Usin case expression to wrap result in Haskell

0
votes

Suppose I have some type

data Result = Fail | Success deriving (Show)

expressing result of some operation and another arbitrary type

data MyData

and some function which processes the data

someAction :: MyData -> Result
someAction = if ... then Success else Fail

I need a wrapper function formatAction which calls someAction with MyData and formats the result of processing using case statement. Something like that:

formatAction :: MyData -> String
formatAction = let res = someAction in
  case res of 
    Success -> "OK"
    Fail -> "Fail"

It's not a valid code, but I can't undestand how to use result of the function with 'case' expression. Any idea?

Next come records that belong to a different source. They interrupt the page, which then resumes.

| formula | symmetry | method | electron band mass [m₀] |
|---|---|---|---|
| Cs2SrP2O6 | R-3m | r²SCAN | 0.58 |
| AgCuHg2F8 | P-1 | r²SCAN | 3.10 |
| C8H5BrN2S | P-1 | r2SCAN+rVV10 | 4.00 |
| C9H13NO2S | P2_1 | r2SCAN+rVV10 | 6.20 |
| TlCrAsO6 | C2 | r²SCAN | 2.00 |
| Ba3Ca2Si2N6 | C2/c | r²SCAN | 0.62 |
| H2SeBr6 | C2/c | r2SCAN+rVV10 | 4.60 |
| Fr4Ca3H10 | I4/mmm | r²SCAN | 0.62 |
| HfMoO4 | I4_1/amd | r2SCAN+U | 1.10 |
| K3BiPu2O9 | Cm | r²SCAN | 11.00 |
| NH4NaPO3F·H2O | Pc | r2SCAN+rVV10 | 0.53 |
| CuHg2NiF8 | P-1 | r2SCAN+U | 0.60 |
| NaBiGeS3 | P2_1/m | r2SCAN+rVV10 | 0.43 |
| C16H12N2S3 | P-1 | r2SCAN+rVV10 | 12.00 |
| LaYS2F2 | P4mm | r²SCAN | 0.46 |
| Cs2In2Bi2O | C2/m | r2SCAN+rVV10 | 0.27 |
| La2UPuN6 | P2_1/c | r²SCAN | 4.00 |
| Sc(NO3)2(OH)·3H2O | P-1 | r2SCAN+rVV10 | 3.70 |
| Ba2InCrTe5 | Cmc21 | r2SCAN+rVV10 | 0.75 |
| K5PuO6 | C2/m | r²SCAN | 32.00 |
| CrZrSnO6 | P42nm | r2SCAN+U | 9.60 |
| C6H9N3O5 | P-1 | r2SCAN+rVV10 | 5.00 |
| Pb2CdSnCl8 | P2/m | r2SCAN+rVV10 | 0.78 |
| RbCmS4 | P4/nbm | r2SCAN+rVV10 | 0.75 |
| CsZn2ScBr8 | R-3 | r2SCAN+rVV10 | 3.20 |
| AcFe2Cl8 | P-1 | r2SCAN+U+rVV10 | 33.00 |
| Cu2MgO4 | Pbcm | r²SCAN | 1.00 |
| Ba5Nb2O9(O2) | C2/c | r²SCAN | 2.20 |
| BaIn2Te4 | I4/m | r2SCAN+rVV10 | 0.35 |
| ordered SnSe0.25S0.75 | Pmn2_1 | r2SCAN+rVV10 | 0.38 |
| TlCuCl2F | I4/mcm | r²SCAN | 3.00 |
| alpha-Bi2O2(SeO3) | - | r2SCAN+rVV10 | 0.83 |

{"formula": "hexagonal TiWCo6", "sg": "P-6m2, #187", "xc": "PET-OMat-S (machine-learned potential)", "remark": "without LO-TO splitting", "highest zone-center phonon frequency [cm⁻¹]": 287}
{"formula": "tetragonal ordered Hf0.5Zr0.5O2", "sg": "P-4m2, #115", "case": "(001) plane strained biaxially by +1.6%, remaining dimensions unchanged", "xc": "PBEsol", "remark": "without LO-TO splitting", "highest zone-center phonon frequency [cm⁻¹]": 634}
Formula & Space group & System & Functional & Remark & Result \\
\hline
delafossite CuYO₂ & R3̄m, no. 166 & Si dopant on an O site (Si_O), 1 of 14 replaced & DFT-PBEsol & - & net spin moment of the cell 2 μB; largest spin moment on one atom 0.322 μB \\
Ba3Sn2O7 & I4/mmm & Hf substituting for Sn, 1 in 4 & AM05 & doubtful: it includes the strain energy of another functional's geometry & substitution energy -6.39 eV \\
LuPtAl & Pnma & Zr substituting for Lu, 1 in 8 & hybrid DFT (HSE06) & - & substitution energy 0.49 eV \\
TlF₃ (thallic fluoride) & Pnma, no. 62 & (0 1 0) surface, 7.1-Å-thick slab & vdW-DF-cx & doubtful: it includes the strain energy of another functional's geometry & surface energy 0.42 J/m² \\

NbTiC2 [Pmm2, #25]; hybrid DFT (HSE06) (remark: without LO-TO splitting); highest Γ-point phonon frequency: 593 1/cm
ScSbSe [P4/nmm, #129]; SevenNet-0 (machine-learned potential) (remark: without LO-TO splitting); highest Γ-point phonon frequency: 188 1/cm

compound  symmetry  case  method  result  observed
TaLuO₄  Pc  -  GGA-PBE  lattice constant a 5.188 Å; lattice constant b 5.109 Å; lattice constant c 5.590 Å; density 9.450 g/cm³; mean distance to the nearest neighbour 1.968 Å; β of the conventional cell 95.07 °  TaLuO4 (phase not stated): density = 9.75 g/cm³
SnVSe₄  P3̄m1  biaxial ε∥ = +1.5%, (0001) plane  PBE+D3(BJ)  lattice constant a 3.703 Å; lattice constant c 11.44 Å; density 5.932 g/cm³; mean distance to the nearest neighbour 2.624 Å; shortest distance from V to its first shell of neighbours 2.555 Å; longest distance from V to its first shell of neighbours 2.555 Å  -
NbSSe  R3m  +1.6% biaxial strain in the (0001) plane  PBE+D3(BJ)  lattice constant a 3.413 Å; lattice constant c 18.03 Å; density 5.586 g/cm³; mean distance to the nearest neighbour 2.518 Å; shortest distance from S to its first shell of neighbours 2.468 Å; longest distance from S to its first shell of neighbours 2.468 Å  -
ordered PdGe₀.₅Si₀.₅  P2₁  biaxial ε∥ = +2.4%, (001) plane  GGA-PBEsol  lattice constant a 5.083 Å; lattice constant b 4.832 Å; lattice constant c 4.929 Å; density 8.671 g/cm³; mean distance to the nearest neighbour 2.507 Å; shortest distance from Pd to its first shell of neighbours 2.458 Å  -
ZrTaNbN3  Imm2  -  GGA-PBE  lattice constant a 3.143 Å; lattice constant b 4.472 Å; lattice constant c 9.584 Å; density 10.04 g/cm³; mean distance to the nearest neighbour 2.211 Å; shortest distance from Nb to its first shell of neighbours 2.234 Å  -
MoWS₂Te₂  P6̄m2  -  rVV10  lattice constant a 3.386 Å; lattice constant c 13.43 Å; density 7.460 g/cm³; mean distance to the nearest neighbour 2.608 Å  -
SnSSe  P3m1  -1.2% axial strain in the [11̄00] direction  PBE+D3(BJ)  lattice constant a 3.723 Å; lattice constant c 17.80 Å; density 5.318 g/cm³; mean distance to the nearest neighbour 2.636 Å; shortest distance from S to its first shell of neighbours 2.588 Å; longest distance from S to its first shell of neighbours 2.612 Å  -
ordered CuS₀.₅Se₀.₅  P3m1  -  GGA-PBEsol  lattice constant a 3.825 Å; lattice constant c 16.80 Å; density 5.572 g/cm³; mean distance to the nearest neighbour 2.265 Å  -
With r²SCAN, we obtain for AgAu5 (P4/mmm) an ε2 at 3 eV excluding the intraband (Drude) term of 7.6 and an ε2 at 5 eV excluding the intraband (Drude) term of 4.4.
Calculations on Sr2MgNi4Sn3 (P-4m2) with r²SCAN yield an ε2 at 0.5 eV excluding the intraband (Drude) term of 72, an ε2 at 0.75 eV excluding the intraband (Drude) term of 36, an ε2 at 1 eV excluding the intraband (Drude) term of 25, an ε2 at 1.25 eV excluding the intraband (Drude) term of 18, an ε2 at 1.5 eV excluding the intraband (Drude) term of 18 and an ε2 at 2 eV excluding the intraband (Drude) term of 10.
Calculations on CaPtAu3 (Cmcm) with r²SCAN yield an average interband contribution to Im(ε) in the 800–2500 nm range of 26.
Calculations on LaYPt4 (F-43m) with r²SCAN yield an EFG Vzz (La) of 0.00 ×10²¹ V/m² and an EFG Vzz (Y) of 0.00 ×10²¹ V/m².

Simulation summary

| Compound | Symmetry | Case | Theory | Result |
|---|---|---|---|---|
| Zr6Mg2CN7 | Fm-3m | - | r²SCAN | reflectance contrast between polarisations at 555 nm 0 points |
| Ca2Mg2CN4 | Pnma | - | HSE | static dielectric constant 11.5 |
| Sn2Ir4LaGeSb9 | P1 | temperature: 300 | Boltzmann equation in r²SCAN+rVV10 | lattice thermal conductivity (κ_xx + κ_yy + κ_zz)/3 at 300 K (r2SCAN, BTE) 3.00 W/(m K); lowest principal lattice thermal conductivity at 300 K from the phonon Boltzmann equation with r2SCAN force constants 2.86 W/(m K); anisotropy factor κ_lat(max)/κ_lat(min) at T = 300 K from the BTE with the r2SCAN meta-GGA 1.10; ⟨Γ/ω⟩ (phonon BTE, r2SCAN, 300 K) 0.89 %; proportion of κ_L due to wave-like phonon tunnelling at 300 K (Boltzmann equation, r2SCAN) 4.62 % |
| Cs6MnO4 | P63mc | - | r²SCAN+U | atomic volume 26.3 Å^3/atom |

DFT results

TaTi<sub>5</sub>Sb<sub>2</sub> in P-4m2, -1% uniaxial strain parallel to [001] | PBEsol | strain energy per atom: 1.003 meV per atom | axial stress under uniaxial loading (tensile positive): -1.942 GPa
Re<sub>2</sub>TiS<sub>4</sub>Se<sub>2</sub> in P3m1, lattice parameters set to NbRe<sub>2</sub>S<sub>4</sub>Se<sub>2</sub> values | vdW-DF3-opt2 | density of states N(E) averaged over approximately E<sub>F</sub> ± 0.2 eV: 0.587 states/eV per atom
AlB<sub>2</sub>N<sub>3</sub> in C2/m | HSE06@PBE | calculated electronic band gap: 4.4 eV
MnNaO<sub>2</sub> in P2/c | PET-OMat-S (machine-learned potential) | mean atomic volume: 11 Å³ per atom; vs measured: MnNaO2 (C2/m): volume 10.70 Å³/atom (diffraction)
C<sub>14</sub>H<sub>10</sub>B<sub>2</sub>Cl<sub>4</sub>O<sub>4</sub> in P-1 | r2SCAN+D4 | mean atomic volume: 12 Å³ per atom
C<sub>7</sub>H<sub>8</sub>O<sub>2</sub>Te in P-1, external pressure of 4 GPa | r2SCAN+D3(BJ) | mean atomic volume: 9 Å³ per atom
BiRbSTe in R3m | SevenNet-0 (machine-learned potential) | elastic tensor component C<sub>44</sub>: 12.83 GPa | Poisson's ratio (Hill): 0.329 | polycrystalline longitudinal sound velocity: 2.742 km/s | transverse elastic wave velocity in the polycrystal: 1.384 km/s | Debye temperature from elastic constants: 141.7 K
AlSn<sub>5</sub>Co<sub>6</sub> in Cmmm | r2SCAN+rVV10 (remark: doubtful: it includes the strain energy of another functional's geometry) | E<sub>f</sub>: 0.1 eV atom⁻¹
La2Cu2S5 in P42/m | PBEsol (remark: without LO-TO splitting) | highest optical phonon frequency at Γ: 325 cm^-1
CO<sub>2</sub> in Pnma | HSE06+D3 | a-axis lattice constant: 9.186 Å | length of lattice vector c: 3.780 Å | D<sub>calc</sub>: 1.591 g/cm3 | mean NN distance: 1.162 Å | distance from carbon to the closest atom in its first coordination shell: 1.162 Å | d<sub>max</sub> from C to its first coordination shell: 1.163 Å; vs measured: CO2 (dry ice, Pa-3): density 1.563 g/cm³
VHf<sub>2</sub>ScC<sub>4</sub> in P2/m | r2SCAN | E<sub>f</sub>: -0.8 eV atom⁻¹
Bi<sub>2</sub>CaO<sub>6</sub> in P-31m, -1% (10-10) biaxial strain | HSE06 | mean atomic volume: 15 Å³ per atom
Cr<sub>3</sub>Sn<sub>2</sub>S<sub>8</sub> in C2/m | PBEsol | magnetic moment per atom: 0.6 μB per atom
Ag12AuIn3 in P4/mmm | SOGGA | calculated electronic band gap: 0.0 eV
CdBaPCl in R3m | TM | mean atomic volume: 28 Å³ per atom
chalcopyrite InAgS<sub>2</sub>, +2.25% (001) biaxial strain | PBEsol | calculated minimum direct band gap: 0.221 eV; vs measured: unstrained InAgS2 (chalcopyrite, I-42d): band gap 1.9 eV (298 K, low-temperature form)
Calculated properties

monoclinic La₂MnNiO₆, neutral O self-interstitial, supercell of 40 atoms by AM05 -> cell spin magnetic moment 20 μB, largest local spin magnetic moment μ_spin 2.711 μB
In₂Al₃P₄Sb (space group Cm, No. 8) by HSE06 -> calculated bandgap 1.77 eV
Sn₃PtS₆Se₂ (space group P3m1, No. 156), P dopant on a Se site (next to 3 Pt), 1 of 6 replaced by r2SCAN -> cell spin magnetic moment 1 μB, largest local spin magnetic moment μ_spin 0.267 μB
Hf₂TaRu(110) slab (space group P4/mmm, No. 123), t_film = 4.5 Å by HSE06 (remark: doubtful: it includes the strain energy of another functional's geometry) -> surface energy 2.00 J/m²
CdHg3SeS3 (space group R3m) by Stillinger-Weber (force field) -> V/N 25.8 Å³/atom
Ti3InAl2 (space group P4/mmm), Nb substituting for Ti (next to 8 Al and 4 Ti), 1 in 12 by r2SCAN+SOC -> electronic density of states near the Fermi level (within about 0.4 eV) 0.742 states/eV per atom
Ti₅VN₃ (space group Cmmm, No. 65), C dopant on a N site (site 4 of 4), 1 of 12 replaced by SOGGA11 -> substitutional energy 1.49 eV
ZrNiSi(001) slab (space group P4/nmm, No. 129), t_film = 19.0 Å by r2SCAN+rVV10 -> surface energy 2.02 J/m²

## Sr₃MnTa₂O₉ [P3̄m1]
r²SCAN+U+rVV10 results
volume: 13.2 Å³ per atom

## LiCl [P6₃mc]
r²SCAN+rVV10 results
volume: 20.1 Å³ per atom
measured: LiCl (Fm-3m): volume 17.00 Å³/atom (diffraction)

## ordered Mg₀.₈Cd₀.₂S [I4̄m2]
r²SCANh results
volume: 23.1 Å³ per atom

## BaFe₂O₄ [Pc]
r²SCAN+U results
computed band gap: 3.49 eV

## LuOCl [R-3m]
rev-vdW-DF2 results
energy of formation: -3.23 eV per atom
measured: formation enthalpy -976.9 kJ/mol, or -3.375 eV/atom (powder, average of published experimental values)

## YCu₇O₁₂ [Im3̄]
r2SCAN results
largest atomic moment: 0.76 μB
magnetisation: 0.00 T
lead of parallel spins over the best other order: -101 meV per magnetic atom

## rocksalt CeP
r2SCAN results
volume: 26.0 Å³ per atom
measured: volume 25.63 Å³/atom (diffraction)

## Cs2MgH4 [I4/mmm]
G0W0 with the Bethe-Salpeter equation (from r²SCAN) results
remark: estimated for the indirect exciton, with the direct one at 4.86 eV
computed optical gap by G0W0 and the Bethe-Salpeter equation: 4.61 eV

## CsRb2Bi [P63mc]
r²SCAN+rVV10 results
net moment: 0.00 μB per atom

## YFeCoSi₂ [P4/nmm]
r2SCAN results
energy of formation: -0.66 eV per atom

## V5N4 [I4/m]
r2SCAN results
largest atomic moment: 0.94 μB
magnetisation: 0.00 T
size of the spin polarisation at Fermi level: 0.0 %
lead of parallel spins over the best other order: -23 meV per magnetic atom

## FeTe [Cmme]
r²SCAN+rVV10 results
energy of formation: -0.10 eV per atom

## FeMoO₄ [I4₁/a]
r2SCAN results
largest atomic moment: 3.50 μB
magnetisation: 0.00 T
lead of parallel spins over the best other order: -7 meV per magnetic atom

## Mn₄TiO₆ [I4̄]
r²SCAN+U results
energy of formation: -2.19 eV per atom

## Fe₂OBr₄ [C2/m], transition: Néel
r²SCAN+U+rVV10 fit to orders results
Curie-Weiss temperature by the fit to orders: -840 K

## NaAg2SbS4 [I222]
HSE06 results
computed least direct gap: 1.38 eV

## Y2NbBe4S [R-3m]
r2SCAN results
net moment: 0.00 μB per atom

## CsCuTiSe₃ [Cmcm]
r2SCAN results
volume: 25.4 Å³ per atom

## CoF₃ [I4₁/amd]
r²SCAN+U results
net moment: 0.00 μB per atom

## Ba₄NBr₄F [I222]
r2SCAN results
volume: 32.6 Å³ per atom

## CrTiO₄ [Pmn2₁]
r²SCAN+U results
remark: the magnetic order is undecided
largest atomic moment: 1.85 μB
magnetisation: 0.36 T
size of the spin polarisation at Fermi level: 100 %
lead of parallel spins over the best other order: 0.0 meV per magnetic atom

## Bi₃O₃(OH)F₂ [P1], non-spin-polarized
r2SCAN results
density: 8.33 g/cm³
cohesive energy: 3.81 eV/atom

## Rb₂Mg₂AsP [P4mm]
the Wannier-Mott model (on r²SCAN's masses and permittivity) results
computed binding energy of the exciton that the optical gap counts: 0.06 eV

## Cs3MnBr5 [Cmcm]
r2SCAN results
computed band gap: 3.14 eV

DFT results

formula & method & remark & result \\
\hline
Si hopping along O-Si⁴⁺-O at a Si(110)/SiO2 interface, model C (around 12: Si-O-Si 136° and 130°) & r2SCAN (VASP, on a learned potential's structure, mesh: 2) & - & reaction energy of the hop -2.47 eV \\
oxygen adlayer formed by exposing Nb(110) to 30 langmuirs of O2 at 400 K & kinetic Monte Carlo on the mean of r2SCAN and BEEF-vdW & a bulk oxide is more stable & O coverage 0.86 ML \\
Computed values

When Zn at the Au position (site 2 of 3) in orthorhombic ordered LaAu2Ga1.5Al0.5 (C222) (1-in-12 replacement) is calculated with r2SCAN+SOC, the near-Fermi-level density of states (DOS, window half-width ≈ 0.4 eV) is 0.453 states/eV per atom.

Actually I meant a piece of code like that:

data Result = Fail | Success

data SomeData = SDS | SDF 

doSomeWork' :: SomeData -> Result
doSomeWork' SDS = Success
doSomeWork' _ = Fail

processData :: SomeData -> String
processData = let res = doSomeWork' in
    case res of 
        Success -> "OK"
        Fail -> "Fail"

It doesn't compile with the message:

D:\Work\Haskell\revRange.hs:16:17: Couldn't match expected type SomeData -> Result' with actual typeResult' In the pattern: Success In a case alternative: Success -> "OK" In the expression: case res of { Success -> "OK" Fail -> "Fail" } D:\Work\Haskell\revRange.hs:16:28: Couldn't match expected type SomeData -> String' with actual type[Char]' In the expression: "OK" In a case alternative: Success -> "OK" In the expression: case res of { Success -> "OK" Fail -> "Fail" } D:\Work\Haskell\revRange.hs:17:17: Couldn't match expected type SomeData -> Result' with actual typeResult' In the pattern: Fail In a case alternative: Fail -> "Fail" In the expression: case res of { Success -> "OK" Fail -> "Fail" } D:\Work\Haskell\revRange.hs:17:25: Couldn't match expected type SomeData -> String' with actual type[Char]' In the expression: "Fail" In a case alternative: Fail -> "Fail" In the expression: case res of { Success -> "OK" Fail -> "Fail" }

Just can't catch how to match the result to the patterns.

1
haskell
If you are not going to use the derived Show instance, you can implement it yourself (Success mapped to "OK", of source) and define formatAction = show . someAction.zakyggaps
OK. It's not about 'show'. This code doesn't compile because of: Couldn't match expected type MyData -> String' with actual type [Char]' In the expression: "OK" In a case alternative: Success -> "OK" In the expression: case res of { Success -> "OK" Fail -> "Fail" }BarbedWire
The problem is that processData does not take any arguments, and does not forward them to doSomeWork'. Hence, res is a function, not a SomeData value, and you can't pattern match on that. Simon H. below did it correctly.chi
May be you are right. I've tried so many variants and probably decided to use pointless style only..:))BarbedWire

1 Answers

2
votes

You may need to add the function parameter

formatAction :: MyData -> String
formatAction d = 
  case someAction d of 
    Success -> "OK"
    Fail -> "Fail"